**ASSIGNMENT**. Every record below is to be reproduced exactly.

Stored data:
{"compound": "Mg₃Y₃PtSi₂", "space_group": "No. 189", "system": "(10-10) face, 18.6-Å-thick slab", "method": "DFT-LDA", "work function [eV]": 2.69}
{"compound": "KAgCl₃", "space_group": "No. 15", "system": "V_{Cl}× center (2-fold site), 30 atoms per supercell", "method": "r2SCAN+D3(BJ)-ATM", "calculated gap between filled and empty levels [eV]": 0.000}
{"compound": "Pd₅Al₂", "space_group": "No. 15", "method": "PET-MAD-S 1.6 (machine-learned potential)", "lowest optical phonon at the zone centre (negative if imaginary) [cm⁻¹]": 54.26}
{"compound": "Ta₃VCr₂Co₂", "space_group": "No. 107", "method": "GGA-PBEsol", "density of states within about 0.4 eV of the Fermi level [states/eV per atom]": 0.980, "shear modulus (Hill average) [GPa]": 68.67, "Young's modulus (Hill average) [GPa]": 188.1, "energy of mixing from Ta2CrCo and V2CrCo in the P4/mmm structure [meV/atom]": 25.11, "Poisson's ratio (Hill average)": 0.370, "longitudinal speed of sound in a polycrystal [km/s]": 5.144}
{"compound": "Rb2Cd5As4", "space_group": "Cmcm", "system": "neutral As vacancy (site 2 of 2), 44-atom cell, from the pure elements", "method": "OFR2", "remark": "doubtful: it includes the strain energy of another functional's geometry", "defect formation energy [eV]": 2.16}
{"compound": "Ta2W2Se7Te", "space_group": "Pm", "system": "neutral Se interstitial, 24-atom cell", "method": "r2SCAN+rVV10", "largest shift of a host atom [Å]": 0.590}
{"compound": "Ca₂ZnN₂", "space_group": "No. 139", "system": "(100) face, 3.6-Å-thick slab", "method": "GGA-PBEsol", "surface energy [J/m2]": 0.95}
{"compound": "K₂WCl₄Br₂", "space_group": "No. 87", "system": "Cuᵢ× center, 36 atoms per supercell", "method": "r²SCAN", "remark": "doubtful: two programs disagree under PBEsol", "density of states within about 0.4 eV of the Fermi level [states/eV per atom]": 0.239, "largest spin moment on one atom [μB]": 1.591}
{"compound": "Nb₅In₂", "space_group": "No. 12", "system": "(100) face, 9.9-Å-thick slab", "method": "r²SCAN", "density of states within about 0.2 eV of the Fermi level [states/eV per atom]": 0.765}
{"compound": "PrTiGe", "space_group": "No. 129", "method": "PBEsol+SOC", "net moment [μB/atom]": 0.73}
{"compound": "HfTi₂Sb", "space_group": "No. 63", "system": "(001) face, 7.8-Å-thick slab", "method": "SevenNet-0 (machine-learned potential)", "surface energy [J/m2]": 1.47}
{"compound": "CoPtNi₂", "space_group": "No. 99", "system": "(110) face, 3.7-Å-thick slab", "method": "GGA-PBEsol", "net moment [μB/atom]": 0.96}
{"compound": "Ni₉Ga₃B₂C", "space_group": "No. 164", "method": "r²SCAN", "volume [Å³/atom]": 10.7}
{"compound": "Pt2Si", "space_group": "P31m", "system": "Sb substituting for Pt (11-fold site), 1 in 18", "method": "GGA-PBEsol", "substitution energy [eV]": 1.99}
{"compound": "ScPd₇Ge₂", "space_group": "No. 139", "method": "optPBE-vdW", "density of states within about 0.2 eV of the Fermi level [states/eV per atom]": 0.332}
{"compound": "BaIrNiSi₂", "space_group": "No. 119", "system": "(100) face, 4.0-Å-thick slab", "method": "r2SCAN+rVV10", "work function [eV]": 4.33}
{"compound": "HfZr4C4N", "space_group": "I4/mmm", "system": "(001) surface, 11.6 Å film", "method": "r²SCAN", "mean distance to the nearest neighbour [Å]": 2.295, "distance between the film's outermost nuclei [Å]": 9.246, "shortest distance between two atoms [Å]": 2.276}
{"compound": "ordered Hg₀.₂₅Zn₀.₇₅S", "space_group": "No. 31", "system": "Cu_{Zn} center (site 1 of 2), substituted fraction x = 1/12", "method": "HSE", "calculated widest gap near the Fermi level [eV]": 1.318, "calculated gap between filled and empty levels [eV]": 0.763, "net spin moment of the cell [μB]": 1, "largest spin moment on one atom [μB]": 0.494}
{"compound": "RhPd₄Ni₄", "system": "slab model of the (100) surface, about 8 Å thick, orientation given in the ordered crystal's axes, with gold in place of the outermost nickel", "method": "HSE", "density of states within about 0.2 eV of the Fermi level [states/eV per atom]": 0.286, "spin polarisation near the Fermi level [%]": -35.62, "largest spin moment on one atom [μB]": 1.298}
{"compound": "Ru₃Pd₃Al₅Ga", "space_group": "No. 35", "method": "r²SCAN", "volume [Å³/atom]": 13.7}
{"compound": "La₃Co", "space_group": "No. 62", "system": "(100) face, 6.9-Å-thick slab", "method": "SOGGA", "calculated band gap [eV]": 0.00, "expt.": "bulk La3Co (Pnma): band gap = 0 eV (a metal, no gap)"}
{"compound": "Y₂BiO₂", "space_group": "No. 139", "system": "In_{Y} center, substituted fraction x = 1/10", "method": "mBEEF", "density of states within about 0.4 eV of the Fermi level [states/eV per atom]": 0.129}
{"compound": "MnPd₅Bi", "space_group": "No. 123", "system": "Mn_{Bi}× center, 28 atoms per supercell", "method": "GGA-PBEsol", "density of states within about 0.4 eV of the Fermi level [states/eV per atom]": 0.598, "spin polarisation near the Fermi level [%]": 17.98, "net spin moment of the cell [μB]": 22.06, "largest spin moment on one atom [μB]": 4.173}
{"compound": "ZrSnSSe3", "space_group": "Pmn21", "system": "sheet, 1 layer", "method": "rev-vdW-DF2", "density of states within about 0.2 eV of the Fermi level [states/eV per atom]": 0.196}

**ANSWER AREA**.
{"compound": "Mg₃Y₃PtSi₂", "space_group": "No. 189", "system": "(10-10) face, 18.6-Å-thick slab", "method": "DFT-LDA", "work function [eV]": 2.69}
{"compound": "KAgCl₃", "space_group": "No. 15", "system": "V_{Cl}× center (2-fold site), 30 atoms per supercell", "method": "r2SCAN+D3(BJ)-ATM", "calculated gap between filled and empty levels [eV]": 0.000}
{"compound": "Pd₅Al₂", "space_group": "No. 15", "method": "PET-MAD-S 1.6 (machine-learned potential)", "lowest optical phonon at the zone centre (negative if imaginary) [cm⁻¹]": 54.26}
{"compound": "Ta₃VCr₂Co₂", "space_group": "No. 107", "method": "GGA-PBEsol", "density of states within about 0.4 eV of the Fermi level [states/eV per atom]": 0.980, "shear modulus (Hill average) [GPa]": 68.67, "Young's modulus (Hill average) [GPa]": 188.1, "energy of mixing from Ta2CrCo and V2CrCo in the P4/mmm structure [meV/atom]": 25.11, "Poisson's ratio (Hill average)": 0.370, "longitudinal speed of sound in a polycrystal [km/s]": 5.144}
{"compound": "Rb2Cd5As4", "space_group": "Cmcm", "system": "neutral As vacancy (site 2 of 2), 44-atom cell, from the pure elements", "method": "OFR2", "remark": "doubtful: it includes the strain energy of another functional's geometry", "defect formation energy [eV]": 2.16}
{"compound": "Ta2W2Se7Te", "space_group": "Pm", "system": "neutral Se interstitial, 24-atom cell", "method": "r2SCAN+rVV10", "largest shift of a host atom [Å]": 0.590}
{"compound": "Ca₂ZnN₂", "space_group": "No. 139", "system": "(100) face, 3.6-Å-thick slab", "method": "GGA-PBEsol", "surface energy [J/m2]": 0.95}
{"compound": "K₂WCl₄Br₂", "space_group": "No. 87", "system": "Cuᵢ× center, 36 atoms per supercell", "method": "r²SCAN", "remark": "doubtful: two programs disagree under PBEsol", "density of states within about 0.4 eV of the Fermi level [states/eV per atom]": 0.239, "largest spin moment on one atom [μB]": 1.591}
{"compound": "Nb₅In₂", "space_group": "No. 12", "system": "(100) face, 9.9-Å-thick slab", "method": "r²SCAN", "density of states within about 0.2 eV of the Fermi level [states/eV per atom]": 0.765}
{"compound": "PrTiGe", "space_group": "No. 129", "method": "PBEsol+SOC", "net moment [μB/atom]": 0.73}
{"compound": "HfTi₂Sb", "space_group": "No. 63", "system": "(001) face, 7.8-Å-thick slab", "method": "SevenNet-0 (machine-learned potential)", "surface energy [J/m2]": 1.47}
{"compound": "CoPtNi₂", "space_group": "No. 99", "system": "(110) face, 3.7-Å-thick slab", "method": "GGA-PBEsol", "net moment [μB/atom]": 0.96}
{"compound": "Ni₉Ga₃B₂C", "space_group": "No. 164", "method": "r²SCAN", "volume [Å³/atom]": 10.7}
{"compound": "Pt2Si", "space_group": "P31m", "system": "Sb substituting for Pt (11-fold site), 1 in 18", "method": "GGA-PBEsol", "substitution energy [eV]": 1.99}
{"compound": "ScPd₇Ge₂", "space_group": "No. 139", "method": "optPBE-vdW", "density of states within about 0.2 eV of the Fermi level [states/eV per atom]": 0.332}
{"compound": "BaIrNiSi₂", "space_group": "No. 119", "system": "(100) face, 4.0-Å-thick slab", "method": "r2SCAN+rVV10", "work function [eV]": 4.33}
{"compound": "HfZr4C4N", "space_group": "I4/mmm", "system": "(001) surface, 11.6 Å film", "method": "r²SCAN", "mean distance to the nearest neighbour [Å]": 2.295, "distance between the film's outermost nuclei [Å]": 9.246, "shortest distance between two atoms [Å]": 2.276}
{"compound": "ordered Hg₀.₂₅Zn₀.₇₅S", "space_group": "No. 31", "system": "Cu_{Zn} center (site 1 of 2), substituted fraction x = 1/12", "method": "HSE", "calculated widest gap near the Fermi level [eV]": 1.318, "calculated gap between filled and empty levels [eV]": 0.763, "net spin moment of the cell [μB]": 1, "largest spin moment on one atom [μB]": 0.494}
{"compound": "RhPd₄Ni₄", "system": "slab model of the (100) surface, about 8 Å thick, orientation given in the ordered crystal's axes, with gold in place of the outermost nickel", "method": "HSE", "density of states within about 0.2 eV of the Fermi level [states/eV per atom]": 0.286, "spin polarisation near the Fermi level [%]": -35.62, "largest spin moment on one atom [μB]": 1.298}
{"compound": "Ru₃Pd₃Al₅Ga", "space_group": "No. 35", "method": "r²SCAN", "volume [Å³/atom]": 13.7}
{"compound": "La₃Co", "space_group": "No. 62", "system": "(100) face, 6.9-Å-thick slab", "method": "SOGGA", "calculated band gap [eV]": 0.00, "expt.": "bulk La3Co (Pnma): band gap = 0 eV (a metal, no gap)"}
{"compound": "Y₂BiO₂", "space_group": "No. 139", "system": "In_{Y} center, substituted fraction x = 1/10", "method": "mBEEF", "density of states within about 0.4 eV of the Fermi level [states/eV per atom]": 0.129}
{"compound": "MnPd₅Bi", "space_group": "No. 123", "system": "Mn_{Bi}× center, 28 atoms per supercell", "method": "GGA-PBEsol", "density of states within about 0.4 eV of the Fermi level [states/eV per atom]": 0.598, "spin polarisation near the Fermi level [%]": 17.98, "net spin moment of the cell [μB]": 22.06, "largest spin moment on one atom [μB]": 4.173}
{"compound": "ZrSnSSe3", "space_group": "Pmn21", "system": "sheet, 1 layer", "method": "rev-vdW-DF2", "density of states within about 0.2 eV of the Fermi level [states/eV per atom]": 0.196}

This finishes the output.